======== Selected text
Presentation (with Jerry Harris): Building the Counter-Hegemonic Bloc to Neo-Liberal Dystopia

William K. Carroll is a critical sociologist with research interests in the areas of social movements and social change as well as the political economy of corporate capitalism. His current research is focused around the "Alternative Policy Groups and Global Civil Society" project, an investigation of the networks, discourses and practices of counter-hegemonic knowledge production and mobilization. His latest book, The Making of a Transnational Capitalist Class (Zed Books) was published in the autumn of 2010. Read more >>

Presentation (with Lauren Langman, Jackie Smith, & Jay Smith): The Occupy Movement

Carl Davidson is a former student leader of the new left of the 1960s, serving as a Vice President and National Secretary of Students for a Democratic Society. From 1968 to 1976, he worked on the Guardian (US) newsweekly as a writer and news editor. Today he is a national co-chair of the Committees of Correspondence for Democracy and Socialism and a national board member of Solidarity Economy Network, advocating a mixture of market socialism and worker ownership. Recently Davidson led Progressives for Obama, now called Progressive America Rising, as an independent left-progressive initiative, in part to convince those on the radical left to pursue what he considers more pragmatic alternatives. He has also worked on a leadership level with United for Peace and Justice and its local affiliates. After organizing for many years in New York City and Chicago, he now resides in Beaver County, PA, near Pittsburgh, where he was born and raised. Read more >>

Presentation (with William Carroll): Building the Counter-Hegemonic Bloc to Neo-Liberal Dystopia

Jerry Harris is a professor of history at DeVry University, Chicago and author of The Dialectics of Globalization, Political and Economic Conflict in a Transnational World. He is North American secretary of the Global Studies Association and his articles are often featured in Science & Society, Race and Class and Das Argument. Professor Harris has spoken widely on globalization including lectures in London, Prague, Bogota and Rajasthan. Watch his video, Globalization of Capitalism, on YouTube.
================
Check these statements against the text on Carroll, Davidson and Harris. For each, answer yes if it agrees with the text or no if it does not, and quote the deciding words exactly.
1. The Making of a Transnational Capitalist Class was published in the spring of 2010.
2. Carl Davidson was a writer and news editor on the Guardian (US) newsweekly from 1968 to 1976.
3. Jerry Harris is a professor of economics.
======== Data below
[-5.174, -8.344, 10.692], [-7.805, -10.059, 11.047], [-3.791, -1.965, 11.043], [-7.819, -6.144, 11.11], [-3.805, -5.867, 11.111], [-7.289, -1.784, 11.627], [-11.299, -10.204, 11.626], [-1.659, -1.728, 12.237], [-5.668, -10.256, 12.236], [-5.716, -6.624, 12.311], [-9.722, -5.373, 12.311], [-5.533, -3.418, 12.34], [-9.57, -11.997, 12.311], [-9.538, -8.566, 12.342], [-8.096, -3.519, 13.068], [-4.087, -8.471, 13.074], [-4.077, -12.003, 13.115], [-3.977, -5.137, 13.257], [-3.943, -1.685, 13.253], [-7.946, -10.3, 13.259], [-7.98, -6.851, 13.26], [-2.4, -3.462, 13.939], [-6.408, -8.526, 13.945], [-6.444, -1.72, 13.906], [-10.451, -10.263, 13.907], [-6.403, -12.007, 13.939], [-6.424, -5.069, 14.012], [-2.417, -6.918, 14.016], [-0.85, -1.722, 14.728], [-4.857, -10.267, 14.729], [-4.847, -6.842, 14.793], [-8.853, -5.145, 14.793], [-4.836, -3.402, 14.797], [-8.86, -12.004, 14.781], [-8.842, -8.583, 14.801], [-11.268, -12.005, 15.549], [-3.222, -1.695, 15.589], [-7.229, -10.294, 15.591], [-7.262, -3.404, 15.588], [-3.237, -5.136, 15.61], [-3.254, -8.583, 15.59], [-7.244, -6.849, 15.612], [-5.666, -1.69, 16.398], [-5.646, -12.007, 16.387], [-9.673, -10.299, 16.399], [-5.658, -5.122, 16.432], [-1.655, -3.415, 16.414], [-5.662, -8.573, 16.414], [-9.664, -6.864, 16.434], [-4.047, -3.405, 17.221], [-8.062, -1.696, 17.193], [-8.057, -12.005, 17.21], [-4.047, -6.857, 17.215], [-8.054, -5.129, 17.217], [-4.054, -10.295, 17.191], [-8.054, -8.582, 17.223], [-6.472, -3.407, 18.027], [-2.466, -1.694, 18.021], [-10.482, -12.007, 18.015], [-6.472, -6.852, 18.03], [-2.465, -5.136, 18.032], [-6.472, -10.296, 18.019], [-10.48, -8.582, 18.027], [-4.87, -5.133, 18.854], [-8.879, -3.413, 18.846], [-4.872, -1.696, 18.855], [-4.871, -8.578, 18.842], [-8.877, -6.856, 18.856], [-4.871, -12.006, 18.837], [-8.881, -10.294, 18.852], [-3.271, -3.416, 19.675], [-7.281, -1.697, 19.667], [-7.278, -12.005, 19.672], [-3.271, -6.858, 19.671], [-7.278, -5.134, 19.672], [-11.289, -10.294, 19.664], [-7.278, -8.578, 19.672], [-5.693, -3.417, 20.487], [-1.687, -1.697, 20.481], [-9.701, -12.005, 20.49], [-5.692, -6.859, 20.48], [-1.684, -5.134, 20.484], [-5.69, -10.293, 20.478], [-9.699, -8.576, 20.488], [-4.078, -5.14, 21.289], [-8.085, -3.418, 21.288], [-4.084, -1.697, 21.294], [-4.079, -8.574, 21.283], [-8.09, -6.862, 21.293], [-4.081, -12.009, 21.284], [-8.085, -10.292, 21.292], [-6.497, -5.142, 22.12], [-2.491, -3.416, 22.121], [-6.494, -1.693, 22.126], [-6.501, -8.578, 22.116], [-2.486, -6.864, 22.124], [-6.502, -12.004, 22.118], [-10.503, -10.291, 22.117]]}}, {"contact_face": "(001)", "contact_strains_percent": [-0.3, -0.3], "area_angstrom2": 64.2, "formula": "Ni64Se36W15Zn30", "electron_barrier_eV": 1.53, "hole_barrier_eV": 0.76, "interface_energy_J_per_m2": 1.55, "rough_electron_barriers_at_the_semiconductors_upper_and_lower_faces_from_the_field_in_its_middle_eV": [0.94, 2.12], "k_mesh": [4, 4, 1], "largest_force_eV_per_angstrom": 0.055, "relaxation_settled": true, "thickest_mixed_layer_angstrom": 0.1, "contact_atoms": 79, "contact_atoms_over_3.6_angstrom_from_the_semiconductors": 49, "structure_from_the_learned_potential": {"lattice_angstrom": [[8.015, 0.0, 0.0], [0.0, 8.015, 0.0], [1.074, 1.998, 38.739]], "species": ["Ni", "Ni", "Ni", "Ni", "W", "W", "Ni", "Ni", "Ni", "Ni", "Ni", "Ni", "Ni", "Ni", "W", "W", "Ni", "Ni", "Ni", "Ni", "Se", "Se", "Se", "Se", "Zn", "Zn", "Se", "Se", "Se", "Se", "Zn", "Zn", "Zn", "Zn", "Se", "Se", "Se", "Se", "Zn", "Zn", "Zn", "Zn", "Se", "Se", "Se", "Se", "Zn", "Zn", "Zn", "Zn", "Se", "Se", "Se", "Se", "Zn", "Zn", "Zn", "Zn", "Se", "Se", "Se", "Se", "Zn", "Zn", "Zn", "Zn", "Se", "Se", "Se", "Se", "Zn", "Zn", "Zn", "Zn", "Se", "Se", "Se", "Se", "Zn", "Zn", "Zn", "Se", "Se", "Se", "Se", "Ni", "Ni", "Ni", "Ni", "W", "Ni", "Ni", "Ni", "Ni", "Zn", "Ni", "Ni", "W", "W", "Ni", "Ni", "Ni", "Ni", "Ni", "Ni", "W", "W", "Ni", "Ni", "Ni", "Ni", "Ni", "Ni", "Ni", "Ni", "W", "W", "Ni", "Ni", "Ni", "Ni", "Ni", "Ni", "Ni", "Ni", "W", "W", "Ni", "Ni", "Ni", "Ni", "Ni", "Ni", "Ni", "Ni", "W", "W", "Ni", "Ni", "Ni", "Ni", "Ni", "Ni", "Ni", "Ni"], "cartesian_positions_angstrom": [[7.2, 6.404, -14.861], [3.192, 2.397, -14.861], [4.834, 5.616, -14.861], [0.827, 1.609, -14.862], [8.021, 4.006, -14.838], [4.014, -0.0, -14.838], [2.416, 4.782, -14.804], [6.423, 0.775, -14.804], [1.605, 7.238, -14.801], [5.612, 3.231, -14.801], [4.885, 1.561, -13.152], [0.878, 5.568, -13.152], [3.144, 6.452, -13.15], [7.151, 2.444, -13.15], [4.012, 4.005, -13.086], [8.019, -0.003, -13.087], [5.605, 7.171, -13.031], [2.421, 0.842, -13.025], [6.429, 4.848, -13.026], [1.598, 3.165, -13.032], [0.41, 1.788, -11.409], [4.415, 5.796, -11.408], [3.625, 2.213, -11.405], [7.631, 6.22, -11.406], [6.017, 6.013, -9.102], [2.009, 2.006, -9.101], [2.011, 7.799, -8.525], [1.999, 4.225, -8.528], [6.006, 0.217, -8.528], [6.018, 3.793, -8.524], [0.0, 8.014, -7.112], [4.007, 4.007, -7.112], [0.004, 4.006, -7.1], [4.011, 8.013, -7.1], [4.014, 6.007, -5.649], [4.0, 2.005, -5.65], [-0.007, 6.012, -5.65], [0.006, 2.0, -5.649], [6.011, 2.004, -4.25], [6.011, 6.011, -4.25], [2.004, 2.004, -4.25], [2.004, 6.011, -4.25], [6.011, 4.007, -2.834], [6.011, 8.014, -2.834], [2.004, 4.007, -2.834], [2.004, 8.014, -2.834], [0.0, 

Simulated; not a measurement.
{"formula": "Ca2MgRhO6", "space_group": "C2/m", "property": "phonon spectrum", "method": {"name": "harmonic phonons by finite displacements in r²SCAN", "program": "Our DFT code for the forces and phonopy 4.13 for the interpolation, with our own scripts for the force constants and sums", "known_error": "In our tests of r²SCAN, 11 of 136 crystals with a measured structure had an imaginary mode, and in 7 crystals whose lowest mode was at 20i to 73i cm⁻¹, VASP's lay within 9 cm⁻¹ of it."}, "notes": ["The force constants are from frozen waves at 8 distinct wavevectors, on a superlattice that is at least 10 Å across.", "Its magnetic state has less symmetry than its space group, as has any distortion that comes with it, which can split modes, and where it makes two kinds of one named point, the softer is listed.", "The zone's boundary is listed only where a wave doubles the cell.", "The dispersion's lines are in the reciprocal axes of the conventional cell, and run from Γ up to the wave that doubles the primitive cell. A point with * is interpolated, which is least sure for the lowest branches, and can make a real mode imaginary. The moments make some equivalent directions unlike. Each line is only one of those, and its indices don't say which. Without the LO–TO splitting, its longitudinal modes may be too low at ζ = 0, and any interpolated point is less sure.", "A negative frequency is an imaginary one.", "Wavevectors q are in the reciprocal axes of the conventional cell.", "The remaining notes are on the crystal's structure and ground state.", "r²SCAN can choose the wrong magnetic order, or give one to a crystal that really has none."], "caution": "Some of these results are doubtful; see the notes after them.", "structure": {"cell": {"a": 9.363, "b": 5.431, "c": 5.482, "beta": 125.06}, "sites": [["Ca", "4i", 0.2491, 0, 0.7335], ["Mg", "2a", 0, 0, 0], ["Rh", "2d", 0, 0.5, 0.5], ["O", "4i", 0.2602, 0, 0.1663], ["O", "8j", 0.0521, 0.2543, 0.3112]], "relaxed_in": "r²SCAN", "starting_structure": "a calculated one from the Alexandria database"}, "values": {"has_imaginary_modes": true, "most_imaginary_frequency_cm-1": -119, "most_imaginary_at": "q = (1, 0, 0)", "highest_frequency_cm-1": 752, "optical_frequencies_at_gamma_cm-1": [95, 117, 119, 189, 199, 202, 216, 236, 259, 269, 291, 303, 332, 342, 361, 383, 398, 403, 414, 426, 448, 518, 524, 604, 612, 650, 735], "frequencies_at_zone_boundary_cm-1": {"q = (1, 0, 0)": [-119, 70, 118, 140, 154, 159, 177, 187, 197, 212, 215, 258, 292, 308, 317, 331, 341, 369, 371, 398, 421, 444, 467, 468, 535, 625, 634, 647, 667, 717], "q = (1, 0, 1/2)": [-15, 93, 120, 131, 136, 143, 147, 177, 226, 226, 229, 232, 283, 321, 341, 351, 354, 355, 366, 368, 404, 426, 470, 475, 568, 572, 575, 595, 725, 746], "q = (1/2, 1/2, 0)": [54, 63, 111, 130, 144, 174, 188, 195, 201, 223, 236, 290, 291, 311, 324, 331, 336, 357, 388, 390, 420, 425, 436, 453, 567, 579, 585, 615, 711, 742], "q = (0, 0, 1/2)": [62, 93, 107, 114, 145, 156, 169, 173, 198, 201, 213, 259, 289, 302, 328, 331, 365, 368, 383, 389, 391, 403, 467, 492, 560, 580, 587, 591, 721, 739], "q = (1/2, 1/2, 1/2)": [82, 102, 125, 138, 154, 159, 165, 171, 179, 193, 266, 268, 284, 298, 302, 333, 346, 361, 381, 383, 420, 430, 458, 476, 539, 615, 628, 662, 677, 693]}, "dispersion_cm-1": {"(ζ, 0, 0)": {"ζ = 0": [0, 0, 0, 95, 117, 119, 189, 199, 202, 216, 236, 259, 269, 291, 303, 332, 342, 361, 383, 398, 403, 414, 426, 448, 518, 524, 604, 612, 650, 735], "ζ = 1/2*": [-75, 75, 108, 122, 131, 164, 172, 188, 194, 208, 232, 259, 283, 305, 328, 342, 348, 360, 369, 397, 423, 427, 453, 457, 530, 566, 618, 624, 657, 745], "ζ = 1": [-119, 70, 118, 140, 154, 159, 177, 187, 197, 212, 215, 258, 292, 308, 317, 331, 341, 369, 371, 398, 421, 444, 467, 468, 535, 625, 634, 647, 667, 717]}, "(0, ζ, 0)": {"ζ = 0": [0, 0, 0, 95, 117, 119, 189, 199, 202, 216, 236, 259, 269, 291, 303, 332, 342, 361, 383, 398, 403, 414, 426, 448, 518, 524, 604, 612, 650, 735], "ζ = 1/2*": [68, 95, 123, 128, 139, 146, 167, 182, 204, 216, 242, 285, 303, 304, 317, 330, 342, 350, 366, 397, 414, 424, 442, 451, 554, 582, 603, 631, 688, 735], "ζ = 1": [-119, 70, 118, 140, 154, 159, 177, 187, 197, 212, 215, 258, 292, 308, 317, 331, 341, 369, 371, 398, 421, 444, 467, 468, 535, 625, 634, 647, 667, 717]}, "(0, 0, ζ)": {"ζ = 0": [0, 0, 0, 95, 117, 119, 189, 199, 202, 216, 236, 259, 269, 291, 303, 332, 342, 361, 383, 398, 403, 414, 426, 448, 518, 524, 604, 612, 650, 735], "ζ = 1/4*": [57, 73, 91, 124, 131, 154, 170, 175, 189, 200, 204, 260, 284, 294, 320, 348, 354, 361, 382, 388, 408, 411, 439, 472, 534, 547, 601, 609, 673, 745], "ζ = 1/2": [62, 93, 107, 114, 145, 156, 169, 173, 198, 201, 213, 259, 289, 302, 328, 331, 365, 368, 383, 389, 391, 403, 467, 492, 560, 580, 587, 591, 721, 739]}}, "density_of_states": {"bin_width_cm-1": 40, "percent_of_modes": [0, 2, 7, 9, 10, 6, 4, 8, 9, 10, 7, 5, 1, 3, 4, 5, 2, 3, 3], "percent_imaginary": 0.7}, "mean_frequency_cm-1": null, "zero_point_energy_meV_per_atom": null, "vibrational_entropy_J_per_K_mol_atoms": null, "isochoric_heat_capacity_J_per_K_mol_atoms": null}, "ground_state": {"method": "r²SCAN", "program": "our DFT code", "energy_above_hull_meV_per_atom": 44, "magnetic_order": "antiferromagnetic"}, "notes_on_the_results": {"notes": ["No Born charges could be had, so the LO–TO splitting is left out near Γ, and the top of each band of modes may be too low. So may the highest frequency, and any gap between the bands may be too wide or not be real.", "There are imaginary modes at 2 of the 8 wavevectors that were calculated. The lowest calculated mode is 119i cm⁻¹ at the zone-boundary point q = (1, 0, 0). It has 59% of its kinetic energy on O and 41% on Ca. O moves furthest. So the crystal would distort at 0 K, unless zero-point motion prevents it. Heat can make such a structure stable, which harmonic phonons can't show.", "The sums over the modes don't count as values, since they need every mode to be real. With every imaginary mode, which is 0.7% of all, taken as a real one of the same size, the sums over the zone give a mean frequency of 341 cm⁻¹, a zero-point energy of 63.3 meV per atom, and at 298 K an entropy of 20.0 and a heat capacity of 19.5 J/(K·mol of atoms). The lowest gap in the spectrum runs from 493 to 518 cm⁻¹.", "The forces are those of its calculated antiferromagnetic order at 0 K.", "The remaining notes are on the crystal's structure and ground state.", "In its magnetic order, a distortion shifts atoms by up to 0.02 Å, which is averaged out in the structure that is given.", "Without a U, the gap in r²SCAN of a compound with moments on an open d shell can be several times too narrow.", "The ground state leaves out spin–orbit coupling, which is strong on Rh, and can change or remove the moments, and with them the order and any gap."]}, "run_times": {"this_property": ["Our DFT code, r²SCAN single point, 151 runs (spin-polarised): from 24 s (20 atoms, 256 k-points) to 2.9 min (40 atoms, 128 k-points) on 16 vCPUs, summing to 3.4 h.", "Our DFT code, PBEsol+U single point, 12 runs (20 atoms, spin-polarised): from 10 s (24 k-points, light settings) to 22 s (36 k-points) on 4 vCPUs (Intel Xeon), summing to 3.2 min.", "Our DFT code, PBEsol+U single point (20 atoms, 392 k-points, spin-polarised): 47 s on 16 vCPUs (Intel Xeon).", "Our DFT code, PBEsol+U search for the lowest filling of the orbitals, 2 runs (20 atoms, 12 k-points, spin-polarised, light settings): 8 to 9 s each on 4 vCPUs (Intel Xeon).", "Our DFT code, PBEsol+U relaxation, 2 runs (20 atoms, spin-polarised): 28 s (192 k-points, 2 steps) and 47 s (90 k-points, 5 steps) on 16 vCPUs (Intel Xeon).", "Our DFT code, PBEsol+U single point with band energies, 2 runs (20 atoms, 392 k-points, spin-polarised): 38 s (bands at 14 k-points) and 92 s (bands at 437 k-points) on 16 vCPUs (Intel Xeon).", "phonopy, phonon spectrum and thermal properties from given force constants (10 atoms): 4 s on 4 vCPUs (AMD EPYC).", "phonopy, phonon density of states from given force constants (10 atoms): 3 s on 4 vCPUs (AMD EPYC).", "phonopy, phonon dispersion from given force constants (10 atoms): 3 s on 4 vCPUs (AMD EPYC).", "Together these used 56 vCPU-hours."]}}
================
## Written response
1. No: "was published in the autumn of 2010"
2. Yes: "From 1968 to 1976, he worked on the Guardian (US) newsweekly as a writer and news editor."
3. No: "Jerry Harris is a professor of history at DeVry University, Chicago"